Don't fail Supervisor setup when an app image is missing by agners · Pull Request #6816 · home-assistant/supervisor

agners · 2026-05-06T14:57:29Z

Proposed change

A missing builder image (e.g. docker:29.4.2-cli, when the host's exact Docker patch version has no matching -cli tag published on Docker Hub) during a build-required app load aborted Supervisor setup entirely. The system was left in setup state where every subsequent operation was blocked by the not-healthy guard. Recovery required either Docker Hub publishing the tag or a manual workaround.

Two issues compounded the failure:

images.pull in DockerAPI.run_command leaked a raw aiodocker.DockerError past the @Job decorator. Since aiodocker.DockerError is not a HassioError, the decorator rewrapped it as JobException, which then bypassed the suppress(DockerError, ...) guard in App.load() that was designed to keep one bad app from killing setup.
App.load() treated all Docker errors the same — a 404 "image not in cache" was indistinguishable from a "daemon is sick" 5xx, so a real install attempt could fall through into the with suppress(...) and silently succeed-or-fail without surfacing anything to the user.

This PR addresses both:

Wrap the pull error in run_command so it propagates as Supervisor's DockerError (a HassioError) and is preserved unchanged by the @Job decorator.
Distinguish 404s in DockerInterface.attach() and DockerInterface.check_image() by raising DockerNotFound/DockerAPIError instead of generic DockerError.
In App.load(), only the DockerNotFound path is treated as "image missing":
- For build-required apps the inline build is skipped and a MISSING_IMAGE repair (with EXECUTE_REPAIR suggestion) is created so the resolution autofix loop handles it off the setup critical path.
- For pull-based apps the install is still attempted during load and the repair is created on failure, preserving the existing recovery behavior.
Other DockerErrors (daemon trouble, or a failed internal install inside check_image's arch-mismatch path) are logged at CRITICAL — which the Sentry logging integration captures as an event — and the app is left detached. We deliberately do not raise a MISSING_IMAGE repair in that case because it would promise a fix the autofix can't deliver (those errors are not resolved by retrying install()).
In FixupAppExecuteRepair, swallow DockerBuildError, DockerNoSpaceOnDevice, DockerRegistryAuthError, and DockerRegistryRateLimitExceeded as ResolutionFixupError so they don't generate a Sentry event on every retry. The repair stays available for manual retry once the underlying cause (registry tag published, disk freed, credentials fixed, rate limit expired) is resolved.

Type of change

Dependency upgrade
Bugfix (non-breaking change which fixes an issue)
New feature (which adds functionality to the supervisor)
Breaking change (fix/feature causing existing functionality to break)
Code quality improvements to existing code or addition of tests

Additional information

This PR fixes or closes issue: fixes #
This PR is related to issue:
Link to documentation pull request:
Link to cli pull request:
Link to client library pull request:

Checklist

The code change is tested and works locally.
Local tests pass. Your PR cannot be merged unless tests pass
There is no commented out code in this PR.
I have followed the development checklist
The code has been formatted using Ruff (ruff format supervisor tests)

■ What to produce ■
According to the pull request about Supervisor setup and missing app images, at what level are other DockerErrors, such as daemon trouble, logged?

■ Source information ■
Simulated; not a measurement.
{"formula": "Rb2CeAg2Se4", "space_group": "C2/m", "property": "Bader charges", "method": {"name": "r²SCAN+rVV10, with Bader's analysis of the density", "program": "our DFT code", "known_error": "In our tests on over 100 crystals, our DFT code's and VASP's mean charges of an element differed by 0.01 e in the median, and by about 0.3 e at most, in perchlorates, where our DFT code's match a calculation with all the electrons."}, "notes": ["Sites are numbered by element in the order of the structure's list, and are given only where an element's atoms differ by 0.05 e or more.", "A Bader charge is not an oxidation state: in a salt it's usually smaller, and in an alloy it also counts how the atoms share the space.", "Our own script averages the atoms' charges, and gives any maximum of the density on a bond between two like atoms of a non-metal or metalloid to those atoms.", "The remaining notes are on the crystal's structure and ground state.", "r²SCAN leaves the 4f electron of trivalent Ce at the Fermi level, which can make an insulator a metal. A partly filled 4f shell has several states in r²SCAN, and a calculation can end in one that is up to 0.1 eV per atom above the lowest.", "r²SCAN+rVV10 puts Cu's and Ag's filled d levels too high, so such a compound's gap is typically 0.6 to 1.1 eV too narrow, and can close."], "caution": "The crystal's structure or ground state is in some doubt; see the notes after the results.", "structure": {"cell": {"a": 15.452, "b": 4.273, "c": 8.092, "beta": 109.59}, "sites": [["Rb", "4i", 0.1346, 0, 0.57], ["Ag", "4i", 0.3183, 0, 0.0155], ["Ce", "2a", 0, 0, 0], ["Se", "4i", 0.1936, 0, 0.1926], ["Se", "4i", 0.4885, 0, 0.2352]], "relaxed_in": "r²SCAN+rVV10", "starting_structure": "a calculated one from the Alexandria database"}, "values": {"mean_charges_e": {"Rb": 0.8, "Ag": 0.22, "Ce": 1.84, "Se": -0.97}, "charges_of_unlike_sites_e": {"Se1": -0.89, "Se2": -1.04}, "mean_basin_volumes_Å3": {"Rb": 27.8, "Ag": 20.4, "Ce": 19.5, "Se": 34.0}}, "ground_state": {"method": "r²SCAN+rVV10", "program": "our DFT code", "energy_above_hull_meV_per_atom": 0, "magnetic_order": "none"}, "notes_on_the_results": {"notes": ["The remaining notes are on the crystal's structure and ground state.", "Its Ce comes out tetravalent, with no moment, which is doubtful in a compound without N, O, F or Cl: in our tests Ce was trivalent in all 30 such compounds that had a gap and a measured structure, though most of their formulas ask for that. So the real crystal, if it exists, may have moments on Ce, and then a narrower gap or none, whatever the method's usual error."]}, "run_times": {"this_property": ["Our DFT code, r²SCAN+rVV10 single point with Bader charges (9 atoms, 160 k-points): 76 s on 4 vCPUs (Intel Xeon)."]}}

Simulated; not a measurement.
{"formula": "ScTaRu", "space_group": "Cmcm", "property": "plasma frequency and Fermi velocity", "method": {"name": "r²SCAN", "program": "The DFT code and BoltzTraP2 26.3.1", "known_error": "In our tests on 28 metals, its plasma frequencies missed the measured ones by 13% in the median and were mostly too high, most of all in the magnets Fe and FeSn, at 1.7 and 2.6 times the measured."}, "notes": ["BoltzTraP2 interpolated the bands from 330 irreducible k-points. The sums over the Fermi surface are at 300 K, without spin–orbit coupling. The plasma frequency is Drude's, unscreened. All electrons are taken to have one mean free path λ, which isn't calculated. Correlations that make electrons heavier are left out."], "values": {"plasma_frequency_eV": 4.11, "rms_fermi_velocity_1e5_m_per_s": 3.7, "resistivity_times_mean_free_path_1e-16_ohm_m2": 11.7, "lowest_plasma_frequency_eV": 3.02, "highest_plasma_frequency_eV": 4.85, "resistivity_times_mean_free_path_along_best_axis_1e-16_ohm_m2": 8.32, "resistivity_times_mean_free_path_along_worst_axis_1e-16_ohm_m2": 20.9}, "structure": {"cell": {"a": 3.228, "b": 14.034, "c": 4.581}, "sites": [["Sc", "4c", 0, 0.0774, 0.25], ["Ta", "4c", 0, 0.7649, 0.25], ["Ru", "4c", 0, 0.4116, 0.25]], "relaxed_in": "r²SCAN", "starting_structure": "a calculated one from the Alexandria database"}, "ground_state": {"method": "r²SCAN", "program": "dft", "energy_above_hull_meV_per_atom": 50, "magnetic_order": "none"}, "notes_on_the_results": {"notes": ["The plasma frequency is 4.85 eV along a, 4.26 along c and 3.02 along b, with a root mean square of 4.11. On their own k-mesh, these sums have 0.82 states per eV and atom at the Fermi level.", "The resistivity times λ is 8.32 × 10⁻¹⁶ Ω m² along a, 11.4 along c and 20.9 along b, with a harmonic mean of 11.7."]}, "run_times": {"this_property": ["r²SCAN single point with band energies (6 atoms, 450 k-points, bands at 144 k-points): 13 s on 4 vCPUs (AMD EPYC).", "r²SCAN single point with band energies, 2 runs (6 atoms, 450 k-points): 6 s (bands at 330 k-points) and 10 s (bands at 320 k-points) on 16 vCPUs (AMD EPYC).", "BoltzTraP2, band interpolation and Boltzmann transport, 2 runs (6 atoms): 4 s (4 bands, 144 irreducible k-points) and 5 s (6 bands, 330 irreducible k-points) on 4 vCPUs (AMD EPYC).", "Together these used 5.7 vCPU-minutes."]}}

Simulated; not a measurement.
{"formula": "Sc2MgNbC", "space_group": "P4/mmm", "property": "Bader charges", "method": {"name": "r²SCAN, with Bader's analysis of the density", "program": "our DFT code", "known_error": "In our tests on over 100 crystals, our DFT code's and VASP's mean charges of an element differed by 0.01 e in the median, and by about 0.3 e at most, in perchlorates, where our DFT code's match a calculation with all the electrons."}, "notes": ["A Bader charge is not an oxidation state: in a salt it's usually smaller, and in an alloy it also counts how the atoms share the space.", "Our own script averages the atoms' charges, and gives any maximum of the density on a bond between two like atoms of a non-metal or metalloid to those atoms.", "Electrons between the atoms, as in an electride, count as an atom's unless the density has a maximum there."], "structure": {"cell": {"a": 4.539, "c": 4.403}, "sites": [["Sc", "2e", 0, 0.5, 0.5], ["Mg", "1a", 0, 0, 0], ["Nb", "1c", 0.5, 0.5, 0], ["C", "1d", 0.5, 0.5, 0.5]], "relaxed_in": "r²SCAN", "starting_structure": "a calculated one from the Alexandria database"}, "values": {"mean_charges_e": {"Sc": 1.39, "Mg": 0.59, "Nb": -1.03, "C": -2.33}, "mean_basin_volumes_Å3": {"Sc": 12.9, "Mg": 14.2, "Nb": 34.3, "C": 16.5}}, "ground_state": {"method": "r²SCAN", "program": "our DFT code", "energy_above_hull_meV_per_atom": 93, "magnetic_order": "none"}, "run_times": {"this_property": ["Our DFT code, r²SCAN single point with Bader charges (5 atoms, 972 k-points): 23 s on 4 vCPUs (Intel Xeon)."]}}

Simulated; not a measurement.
{"formula": "CaO3", "space_group": "Aea2", "property": "effective masses", "method": {"name": "r²SCAN without spin–orbit coupling or phonons, as the bare bands' conductivity masses, averaged over each edge's carriers at 300 K", "program": "The DFT code and BoltzTraP2 26.3.1", "known_error": "In our tests against HSE06 with spin–orbit coupling, r²SCAN's mean masses were 8% off for the electrons of 12 semiconductors and 13% off for the holes of nine, which were mostly too light."}, "notes": ["A carrier's mass is the harmonic mean over directions.", "The distance to the next band is the least at one k-point, among the states within 0.1 eV of the edge.", "Coordinates of k are in the reciprocal axes of the conventional cell.", "The remaining notes are on the crystal's structure and ground state.", "The gap in r²SCAN is typically 20 to 30% too narrow, by our tests."], "structure": {"cell": {"a": 5.656, "b": 6.08, "c": 5.607}, "sites": [["Ca", "4a", 0, 0, 0], ["O", "4a", 0, 0, 0.468], ["O", "8b", 0.1319, 0.1465, 0.6217]], "relaxed_in": "r²SCAN", "starting_structure": "a calculated one from the Open Quantum Materials Database"}, "values": {"electron_mass_mₑ": 1.5, "electron_masses_by_direction_mₑ": {"along b": 0.94, "along a": 2.0, "along c": 2.4}, "electron_density_of_states_mass_mₑ": 1.6, "effective_density_of_conduction_states_at_300_K_per_cm3": 5.1e+19, "conduction_bottom_at": "zone-boundary point k = (0, 1, 0)", "distance_to_the_next_conduction_band_eV": 0.13, "hole_mass_mₑ": 2.1, "hole_masses_by_direction_mₑ": {"along b": 2.0, "along c": 2.1, "along a": 2.3}, "hole_density_of_states_mass_mₑ": 2.1, "effective_density_of_valence_states_at_300_K_per_cm3": 7.4e+19, "valence_top_at": "zone-boundary point k = (0, 1, 0)", "distance_to_the_next_valence_band_eV": 0.48}, "ground_state": {"method": "r²SCAN", "program": "dft", "energy_above_hull_meV_per_atom": 89, "magnetic_order": "none"}, "run_times": {"this_property": ["r²SCAN single point with band energies, 3 runs (8 atoms, 96 k-points): from 10 s (bands at 103 k-points) to 11 s (bands at 181 k-points) on 4 vCPUs (AMD EPYC), summing to 32 s.", "r²SCAN single point with band energies, 2 runs (8 atoms, 96 k-points, bands at 320 k-points): 5 to 6 s each on 16 vCPUs (AMD EPYC).", "BoltzTraP2, band interpolation and Boltzmann transport (8 atoms, 4 bands, 436 irreducible k-points): 7 s on 4 vCPUs (AMD EPYC).", "Together these used 5.5 vCPU-minutes."]}}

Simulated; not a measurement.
{"formula": "Sr4Ag5Zn2", "space_group": "P2/m", "property": "Bader charges", "method": {"name": "r²SCAN, with Bader's analysis of the density", "program": "our DFT code", "known_error": "In our tests on over 100 crystals, our DFT code's and VASP's mean charges of an element differed by 0.01 e in the median, and by about 0.3 e at most, in perchlorates, where our DFT code's match a calculation with all the electrons."}, "notes": ["Sites are numbered by element in the order of the structure's list, and are given only where an element's atoms differ by 0.05 e or more.", "A Bader charge is not an oxidation state: in a salt it's usually smaller, and in an alloy it also counts how the atoms share the space.", "Our own script averages the atoms' charges, and gives any maximum of the density on a bond between two like atoms of a non-metal or metalloid to those atoms.", "Electrons between the atoms, as in an electride, count as an atom's unless the density has a maximum there."], "values": {"mean_charges_e": {"Sr": 1.34, "Ag": -0.86, "Zn": -0.53}, "charges_of_unlike_sites_e": {"Ag1": -0.74, "Ag2": -0.9, "Ag3": -0.89}, "mean_basin_volumes_Å3": {"Sr": 21.2, "Ag": 31.9, "Zn": 25.7}}, "structure": {"cell": {"a": 7.558, "b": 4.527, "c": 8.645, "beta": 91.44}, "sites": [["Sr", "2m", 0.2384, 0, 0.3728], ["Sr", "2m", 0.2697, 0, 0.8684], ["Ag", "1b", 0, 0.5, 0], ["Ag", "2n", 0.0783, 0.5, 0.6508], ["Ag", "2n", 0.3736, 0.5, 0.1221], ["Zn", "2n", 0.4242, 0.5, 0.6261]], "relaxed_in": "r²SCAN", "starting_structure": "a calculated one from the Alexandria database"}, "ground_state": {"method": "r²SCAN", "program": "our DFT code", "energy_above_hull_meV_per_atom": 52, "magnetic_order": "none"}, "run_times": {"this_property": ["Our DFT code, r²SCAN single point with Bader charges (11 atoms, 320 k-points): 21 s on 16 vCPUs (AMD EPYC)."]}}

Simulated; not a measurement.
{"formula": "W2FePt", "space_group": "I4/mmm", "property": "orbital make-up of the electronic states", "method": {"name": "r²SCAN, with Löwdin's projections of the states", "program": "our DFT code", "known_error": "In our tests on 61 crystals, our DFT code and VASP agreed within 0.05 eV on a centre and 1 point on a share nine times in ten, but another choice of orbitals often changes a share by 10 to 60% of itself, and typically moves a centre by 0.1 eV, or by 0.3 for an early metal's d and 0.7 for a metal's p."}, "notes": ["Our DFT code projects the states on free atoms' orbitals, made orthogonal by Löwdin's method, and our own script averages over energy, so counts and shares are approximate.", "A shell's centre is the mean energy of the middle 80% of its filled states, over all its element's atoms, and its marks are the means around their 10% and 90% points. Its count includes its share of the bonds, so a formally empty shell has one too.", "Energies are from the Fermi level, and states are counted down to −12 eV, or −17 for W 5d. A shell may have gaps between its marks, so its centre is a mean and needn't be a level. Weight in a distant band can pull a mark far out, and the centre too.", "Densities of states are of both spins, and are converged to about 5%, except beside narrow peaks and in dips. Those at the Fermi level are averaged over about 0.1 eV, so beside a steep edge they take in its tail.", "The rest of the states lies in shells that aren't named, such as most elements' outer s, or in no orbital, as between the atoms. Most metals' empty p shells aren't projected on, so their neighbours' counts and shares take in part of that weight.", "These states are calculated without spin–orbit coupling, which would split Pt 5d and W 5d.", "The remaining notes are on the crystal's structure and ground state.", "r²SCAN puts the magnetic metals Cr, Fe and Co too low in energy beside many of their compounds, so one that has been made can seem unstable, most of all where that element is among its competing phases.", "r²SCAN can give a metal moments that are too large, or that the real one lacks, and can choose the wrong order."], "structure": {"cell": {"a": 3.77, "c": 8.207}, "sites": [["W", "4d", 0, 0.5, 0.25], ["Fe", "2a", 0, 0, 0], ["Pt", "2b", 0, 0, 0.5]], "relaxed_in": "r²SCAN", "starting_structure": "a calculated one from the Alexandria database"}, "values": {"filled_shells": {"W 5d": {"electrons_per_atom": 5.0, "centre_eV": -3.11, "lower_mark_eV": -6.1, "upper_mark_eV": -0.8}, "Fe 3d": {"electrons_per_atom": 6.6, "centre_eV": -2.87, "lower_mark_eV": -5.3, "upper_mark_eV": -0.9}, "Pt 5d": {"electrons_per_atom": 8.8, "centre_eV": -4.63, "lower_mark_eV": -6.2, "upper_mark_eV": -1.9}}, "states_at_the_fermi_level_per_eV_per_atom": 0.44, "mean_states_per_eV_per_atom_in_ranges_from_the_fermi_level": {"−1.5 to 0 eV": 0.8, "−0.3 to 0 eV": 0.37, "0 to 0.3 eV": 0.65, "0 to 1.5 eV": 0.77}, "shares_at_the_fermi_level_percent": {"W 5d": 57, "Fe 3d": 21, "Pt 5d": 11, "the rest": 10}, "states_at_the_fermi_level_per_eV_per_atom_of_its_element": {"W 5d": 0.5, "Fe 3d": 0.38, "Pt 5d": 0.2}}, "ground_state": {"method": "r²SCAN", "program": "our DFT code", "energy_above_hull_meV_per_atom": 169, "magnetic_order": "antiferromagnetic"}, "notes_on_the_results": {"notes": ["Within 1.5 eV of the Fermi level the density of states, per eV and atom and averaged over about 0.1 eV, is highest (1.14) at −1.40 eV. Within 1.5 eV of the Fermi level it is lowest (0.37) at −0.15 eV."]}, "run_times": {"this_property": ["Our DFT code, r²SCAN single point with density of states (8 atoms, 500 k-points, 2,312-point k-mesh for the density of states, spin-polarised): 22 s on 16 vCPUs (Intel Xeon)."]}}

■ Written response ■
They are logged at CRITICAL.